Anyone who tries to spin it differently, I want to book their plays. We are, as we admitted using deceptive rankings that are based simply on points per game.  But we are using the same data the cliché mongers use in order to refute them.

However the fact is that I am anything but a proponent of a frenetic pace. A great offense in basketball means very good complimentary offensive players that can consistently score clutch baskets, and here is the kicker: in the half-court offense.

The San Antonio Spurs, contrary of the misleading rankings, fit our definition as well as any team in the NBA. The uneducated eye would look merely at points per game, oblivious to the fact they place a strict half court offense. 

But with the game on the line Tony Parker getting the ball to Tim Duncan or Manu Ginobili is a pretty powerful combo.
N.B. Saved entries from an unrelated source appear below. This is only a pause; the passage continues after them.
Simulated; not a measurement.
{"formula": "Ta3Si", "space_group": "I-4", "property": "plasma frequency and Fermi velocity", "method": {"name": "r²SCAN", "program": "The DFT code and BoltzTraP2 26.3.1", "known_error": "In our tests on 28 metals, its plasma frequencies missed the measured ones by 13% in the median and were mostly too high, most of all in the magnets Fe and FeSn, at 1.7 and 2.6 times the measured."}, "notes": ["BoltzTraP2 interpolated the bands from 294 irreducible k-points. The sums over the Fermi surface are at 300 K, without spin–orbit coupling. The plasma frequency is Drude's, unscreened. All electrons are taken to have one mean free path λ, which isn't calculated. Correlations that make electrons heavier are left out."], "values": {"plasma_frequency_eV": 1.78, "rms_fermi_velocity_1e5_m_per_s": 2.05, "resistivity_times_mean_free_path_1e-16_ohm_m2": 33.8, "lowest_plasma_frequency_eV": 1.51, "highest_plasma_frequency_eV": 1.9, "resistivity_times_mean_free_path_along_best_axis_1e-16_ohm_m2": 30.1, "resistivity_times_mean_free_path_along_worst_axis_1e-16_ohm_m2": 44.4}, "structure": {"cell": {"a": 10.256, "c": 5.116}, "sites": [["Ta", "8g", 0.019, 0.1419, 0.2415], ["Ta", "8g", 0.0841, 0.6006, 0.0144], ["Ta", "8g", 0.1864, 0.716, 0.497], ["Si", "8g", 0.0311, 0.2083, 0.7347]], "relaxed_in": "r²SCAN", "starting_structure": "a guess, made by putting other elements into another crystal's structure, and relaxing or resizing it with learned potentials"}, "ground_state": {"method": "r²SCAN", "program": "dft", "energy_above_hull_meV_per_atom": 27, "magnetic_order": "none"}, "notes_on_the_results": {"notes": ["The plasma frequency is 1.90 eV in the ab plane and 1.51 along c, with a root mean square of 1.78. On their own k-mesh, these sums have 0.49 states per eV and atom at the Fermi level.", "The resistivity times λ is 30.1 × 10⁻¹⁶ Ω m² in the ab plane and 44.4 along c, with a harmonic mean of 33.8.", "The remaining notes are on the crystal's structure and ground state.", "The crystal lies 27 meV per atom above another structure of this formula, one from the Materials Project in space group P4_2/n."]}, "run_times": {"this_property": ["r²SCAN single point with band energies, 5 runs (16 atoms, 160 k-points): from 16 s (bands at 50 k-points) to 53 s (bands at 320 k-points) on 16 vCPUs (AMD EPYC), summing to 3.0 min.", "BoltzTraP2, band interpolation and Boltzmann transport, 3 runs (16 atoms, 7 bands): from 2 s (50 irreducible k-points) to 3 s (294 irreducible k-points) on 4 vCPUs (AMD EPYC), summing to 8 s.", "Together these used 48 vCPU-minutes."]}}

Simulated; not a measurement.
{"formula": "LaNiSb", "space_group": "P6_3mc", "property": "band gap", "method": {"name": "HSE06, without phonons or spin–orbit coupling, but for the values that name the coupling", "program": "dft", "known_error": "In our tests HSE06 closed several narrow gaps, of up to 0.3 eV, and an optical one of 0.75 eV. A zero can also be false where the real crystal has a lower symmetry."}, "values": {"band_gap_eV": 0.0, "band_gap_with_spin_orbit_eV": 0.0}, "structure": {"cell": {"a": 4.398, "c": 8.531}, "sites": [["La", "2a", 0, 0, 0], ["Ni", "2b", "1/3", "2/3", 0.2416], ["Sb", "2b", "1/3", "2/3", 0.7507]], "relaxed_in": "r²SCAN", "starting_structure": "a calculated one from the Alexandria database"}, "ground_state": {"method": "r²SCAN", "program": "dft", "energy_above_hull_meV_per_atom": 54, "band_gap_eV": 0.0, "band_gap_with_spin_orbit_eV": 0.0, "magnetic_order": "none"}, "notes_on_the_results": {"notes": ["When HSE06 is made self-consistent with spin–orbit coupling, there is still no gap."]}, "run_times": {"this_property": ["HSE06 single point (6 atoms, 144 k-points): 18 s on 16 vCPUs (AMD EPYC).", "r²SCAN+SOC single point with band energies (6 atoms, 256 k-points, with a search for the band edges over many further k-points): 17 s on 16 vCPUs (AMD EPYC).", "HSE06+SOC single point (6 atoms, 144 k-points): 2.6 min on 16 vCPUs (AMD EPYC).", "Together these used 51 vCPU-minutes."]}}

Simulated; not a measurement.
{"formula": "ScPO4", "space_group": "I4_1/amd", "property": "relaxed structure and ground state", "method": {"name": "r²SCAN0", "program": "dft", "in_general": "The crystal is relaxed with density functional theory in a plane-wave PAW code, using r²SCAN0, a hybrid of r²SCAN with a quarter of exact exchange, with spin. DFT starts from a learned potential's guess (PET-MAD or PET-OMat) where that lies near the starting structure, and from the starting structure too where the guess goes far. A few collinear magnetic orders are tried wherever a moment survives, and the relaxation keeps the starting symmetry unless such an order lowers it. All this is at 0 K, for perfectly ordered crystals, without zero-point energy, spin–orbit coupling, a Hubbard U or long-range dispersion forces. Here r²SCAN relaxes each crystal first and searches its magnetic orders. r²SCAN0 then relaxes it again on a coarser k-mesh, and its energy is corrected to the usual mesh by the change that r²SCAN shows between the two. In HSE06, where we tested it, that leaves an error of about 2 meV per atom in an insulator, and up to 20 in a metal. Where both functionals give a crystal no moments and a gap of over 0.15 eV, and r²SCAN shows that the coarser mesh displaces its structure, that is corrected in the same way."}, "values": {"volume_Å3_per_atom": 10.32, "density_g_per_cm3": 3.75, "formation_energy_eV_per_atom": -3.261, "band_gap_eV": 7.92, "least_direct_gap_eV": 8.22, "magnetic_order": "none"}, "structure": {"origin_choice": 2, "cell": {"a": 6.554, "c": 5.768}, "sites": [["Sc", "4a", 0, 0.75, 0.125], ["P", "4b", 0, 0.25, 0.375], ["O", "16h", 0, 0.0699, 0.2073]], "relaxed_in": "r²SCAN0", "starting_structure": "a measured one from the Crystallography Open Database", "before_relaxation": {"space_group": "I4_1/amd", "origin_choice": 2, "cell": {"a": 6.589, "c": 5.806}, "sites": [["Sc", "4a", 0, 0.75, 0.125], ["P", "4b", 0, 0.25, 0.375], ["O", "16h", 0, 0.07, 0.2067]]}}, "measured": ["Measured at an unlisted temperature: a = 6.589 Å and c = 5.806 Å (Bernhard et al., American Mineralogist 83, 625, 1998; COD 9001949). The relaxed volume is 1.7% smaller. In the measured cell, the relaxed fractional coordinates put every atom within 0.01 Å of its measured place."], "notes_on_the_results": {"notes": ["Relaxed ScPO₄: space group I4_1/amd, 12 atoms in the primitive cell, 10.32 Å³ per atom, 3.75 g/cm³", "Neighbours: Sc has 8 O (4 at 2.15 and 4 at 2.25 Å) [distorted ScO₈ triangular dodecahedron]. P has 4 O at 1.53 Å. O has 1 P at 1.53 Å and 2 Sc at 2.15 and 2.25 Å. The shortest Sc–Sc distance is 3.58 Å.", "Formation energy: −3.261 eV per atom, from hcp Sc (space group P6_3/mmc, ferromagnetic in the lowest state that our search found in r²SCAN0, unlike the real metal), black P (space group Cmce; measured enthalpies usually start from red P or else from white P, which lies higher) and O₂ molecules.", "Magnetism: no moments.", "r²SCAN had relaxed the crystal to 10.49 Å³ per atom.", "Band gap (r²SCAN0): 7.92 eV, indirect, from Γ to a point near k = (0.43, 0.43, 0). The least direct gap is 8.22 eV, at Γ. On this structure r²SCAN's gap is 5.25 eV, and its least direct gap is 5.49 eV. Here k is in the reciprocal axes of the conventional cell."]}, "run_times": {"this_calculation": ["r²SCAN single point, 4 runs (12 atoms): from 3 s (3×3×3 k-mesh) to 9 s (72 k-points, spin-polarised) on 4 vCPUs (AMD EPYC), summing to 26 s.", "r²SCAN relaxation (12 atoms, 72 k-points, 6 steps): 7 s on 4 vCPUs (AMD EPYC).", "r²SCAN0 relaxation (12 atoms, 3×3×3 k-mesh, 7 steps): 30 s on 16 vCPUs (Intel Xeon).", "r²SCAN single point with band energies, 3 runs (12 atoms, 72 k-points): from 4 s (bands at 34 k-points) to 6 s (bands at 60 k-points) on 4 vCPUs (AMD EPYC), summing to 14 s.", "r²SCAN0 single point with band energies (12 atoms, 45 k-points, bands at 3 k-points): 10 s on 16 vCPUs (Intel Xeon).", "Together these used 14 vCPU-minutes."]}}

Of course, David Robinson was also part of the initial championship team. Robert Horry is not called “Big Stop Bob” it’s “Big Shot Bob”. They also have Michael Finley and before him Steve Kerr.

Look at any of the modern championship teams. They may play different styles, but they all have one thing in common—prime time offensive players.  From O’Neal and Wade, to Jordan and Pippen, O’Neal and Bryant, Olajuwon, Drexler and Cassell, Johnson, Jabber and a sensational supporting cast, Bird, McHale and Johnson, Erving, Malone and Toney.

They all had a lot more success in the postseason than the phenomenal defensive pairing of Mookie Blaylock and Dikembe Mutombo, Bobby Jones and Caldwell Jones, Paul Pressey and Sidney Moncrief. 

In fact, going back to the late '70s, if not well beyond, the least impressive 1-2 offensive punch from an NBA Champion would be Chauncey Billups and Rick Hamilton from the 2003-04 Detroit Pistons.  Yet anyone who actually watched that particular playoffs can attest that duo’s ability to get the big basket

Phoenix does have enormous offensive talent, but frankly will have to overcome their chaotic style of play to capture the ring. There is no question they have the substance, but may lack the style to win it all.

The simple fact is every single NBA Champion will have the extremely rare commodity of at least two legitimate big time go-to players who can make the big shot and/or the big pass when the game on the line. 

That’s a commodity that’s rare, but not as rare as the professional gambler who is conscious of this fact.